Mirandés Form & Analysis
Mirandés arrive with a very different feel about them. They’ve had moments in recent weeks, but consistency has been a problem all season and their league position reflects that. Their last six have been a mixed bag: a lively 2-2 draw at home to CD Castellón on 12 April, a good 2-1 away win over Real Zaragoza on 5 April, a 1-1 home draw with Albacete on 31 March, another 2-2 away at Córdoba on 27 March, a 2-1 home win against Real Valladolid on 22 March, and a 0-2 defeat at home to Cádiz on 13 March. There’s enough attacking output there to keep them in games. The issue is the back door. It’s almost always open.
Away from home, Mirandés have taken 16 points from 17 matches, with four wins, four draws and nine defeats, scoring 20 and conceding 28. That’s not disastrous, but it’s not good enough for a side that wants to climb away from danger. They’ve actually shown they can nick results on the road — the win at Zaragoza proves that — yet the overall picture is one of a team that spends too much time chasing games. They’ve been beaten away nine times, which is far too many to feel comfortable going to a side in Deportivo’s position.
Their most recent outing summed them up neatly. Against Castellón, they scored twice at home and still needed to survive a proper scare. They ended up with a 2-2 draw despite conceding 19 shots and 6 big chances, and the xG split was ugly: 1.04 to 2.79. Jeremy Mellot was sent off, which didn’t help, but the bigger issue was the amount of pressure they allowed. That’s been a theme. They can score. They can fight. They just don’t look reliable when a match turns messy.

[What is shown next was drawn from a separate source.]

Calculated properties

Within r²SCAN, ordered Hf0.5Zr0.5Ir (space group Cmcm, #63) is found to have a density of states at the Fermi level with spin-orbit coupling of 0.33 per eV per atom and an E_coh with spin-orbit coupling of 7.13 eV atom⁻¹. Within r²SCAN, Au1 Si2 Ti1 (space group Cmcm, #63) is found to have a density of states at the Fermi level with spin-orbit coupling of 0.47 per eV per atom. Within r²SCAN, Ni1 Pt2 Zn1 (space group I4/mmm, #139) is found to have a density of states at the Fermi level with spin-orbit coupling of 0.64 per eV per atom and an E_coh with spin-orbit coupling of 4.44 eV atom⁻¹. Ca1 Ge3 Pt1 (space group I4mm, #107) was studied in r²SCAN, where its density of states at the Fermi level with spin-orbit coupling equals 0.27 per eV per atom. Ga1 N2 Sn1 V4 (space group P-6m2, #187) was studied in r²SCAN, where its density of states at the Fermi level with spin-orbit coupling equals 0.51 per eV per atom. CoPtSn4 (space group R-3m) was studied in r²SCAN, where its density of states at the Fermi level with spin-orbit coupling equals 0.25 per eV per atom. Within r²SCAN, Hf1 Pt1 Zr2 (space group P4/mmm, #123) is found to have a density of states at the Fermi level with spin-orbit coupling of 0.89 per eV per atom and an E_coh with spin-orbit coupling of 6.13 eV atom⁻¹. In1 La2 Pd4 Sb3 (space group P-4m2, #115) was studied in r²SCAN, where its density of states at the Fermi level with spin-orbit coupling equals 0.38 per eV per atom. Within r²SCAN, ordered Ba0.5Sr0.5Au5 (space group Pmmm, #47) is found to have a density of states at the Fermi level with spin-orbit coupling of 0.40 per eV per atom. Gd2Ir2Be (space group Immm) was studied in r²SCAN, where its density of states at the Fermi level with spin-orbit coupling equals 0.44 per eV per atom. Within r2SCAN+rVV10, rhenium(V) bromide (space group P-1, #2) is found to have a density of states at the Fermi level with spin-orbit coupling of 0.50 per eV per atom. As3 La8 Se1 Te4 (space group R-3m, #166) was studied in r2SCAN+rVV10, where its density of states at the Fermi level with spin-orbit coupling equals 0.41 per eV per atom. Ge1 Mn2 W1 (space group Pmmm, #47) was studied in r²SCAN, where its density of states at the Fermi level with spin-orbit coupling equals 0.48 per eV per atom. Au12 Ba2 Pt5 (space group R-3m, #166) was studied in r²SCAN, where its density of states at the Fermi level with spin-orbit coupling equals 0.43 per eV per atom. Within r²SCAN, Ga1 Pt6 Ta1 (space group P4/mmm, #123) is found to have a density of states at the Fermi level with spin-orbit coupling of 0.17 per eV per atom. Within r²SCAN, Au2 Bi1 Pd5 (space group I4/mmm, #139) is found to have a density of states at the Fermi level with spin-orbit coupling of 0.53 per eV per atom. Within r²SCAN, Fe3Ni4Pt (space group Pmma) is found to have a density of states at the Fermi level with spin-orbit coupling of 0.53 per eV per atom and an E_coh with spin-orbit coupling of 4.79 eV atom⁻¹. Ca2 Ga3 Ir2 Zn1 (space group Cm, #8) was studied in r²SCAN, where its density of states at the Fermi level with spin-orbit coupling equals 0.47 per eV per atom. La1 Mg1 Pt1 Zn2 (space group Imm2, #44) was studied in r²SCAN, where its density of states at the Fermi level with spin-orbit coupling equals 0.57 per eV per atom and its E_coh with spin-orbit coupling equals 3.36 eV atom⁻¹. Au1 Rh2 Ti3 (space group P4/mmm, #123) was studied in r²SCAN, where its density of states at the Fermi level with spin-orbit coupling equals 0.75 per eV per atom. Within r²SCAN, Ca2 Ir4 Si3 Zn1 (space group P-4m2, #115) is found to have a density of states at the Fermi level with spin-orbit coupling of 0.32 per eV per atom and an E_coh with spin-orbit coupling of 5.37 eV atom⁻¹. Within r2SCAN+rVV10, Bi2 Fr2 Pb1 (space group C2/m, #12) is found to have a density of states at the Fermi level with spin-orbit coupling of 0.11 per eV per atom. Within r²SCAN, Hf1 Mg1 Pt2 (space group Cmcm, #63) is found to have a density of states at the Fermi level with spin-orbit coupling of 0.49 per eV per atom and an E_coh with spin-orbit coupling of 5.52 eV atom⁻¹. La1 O1 Sb1 (space group I4/mmm, #139) was studied in r²SCAN, where its density of states at the Fermi level with spin-orbit coupling equals 0.20 per eV per atom.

The road form leaves little room for optimism either. Mirandés have only four away wins all season, and they’ve conceded 28 goals in those trips. They’re not dead on arrival, though. This isn’t a side that folds after the first setback. They’ve scored in enough away games to keep the scoreline honest, and that’s why they remain awkward opponents. The problem is simple: if Deportivo get on top, Mirandés don’t look built to keep them out for long.
Head-to-Head
These two have had some eye-catching meetings in recent seasons, and the scorelines have swung wildly. Deportivo’s 5-1 win away in September 2025 was a statement result, especially on Mirandés’ patch. Just a few months earlier, in April 2025, the sides played out a 2-2 draw in Mirandés, while Mirandés had thumped Deportivo 4-0 in La Coruña in December 2024. That’s the sort of sequence that tells you this fixture can produce chaos if the game opens up early.
There’s also a slightly awkward pattern for Deportivo in this matchup: they’ve gone eight straight head-to-head meetings without keeping a clean sheet. That’s hard to ignore. Even so, the overall tone of the recent meetings leans towards goals and a bit of volatility rather than cagey control. You wouldn’t want to bank on either defence strolling through this one untouched.
We Predict: Over 1.5 Goals
We’re backing Over 1.5 Goals at 2/7 here, and it’s the sort of line that looks very fair for Monday night. Deportivo have scored in five of their last six league matches, Mirandés have scored in five of theirs, and neither side is making a habit of shutting opponents out. That alone gets you most of the way there. Add in the shape of the recent head-to-head meetings and this feels like a line that should land without too much fuss.
The expected rhythm points the same way. Deportivo are strong enough at home to create chances, Mirandés are loose enough away to give them, and the 1.5 xG projection for Deportivo against 1.1 for Mirandés hints at a game where both sides can get into decent areas. A 2-1 Deportivo win feels right. One goal each would also fit the flow, but Deportivo’s home edge and better league form should tip this towards the hosts. If you want a more aggressive angle, Both Teams to Score has obvious appeal given Mirandés’ tendency to score and concede in the same breath.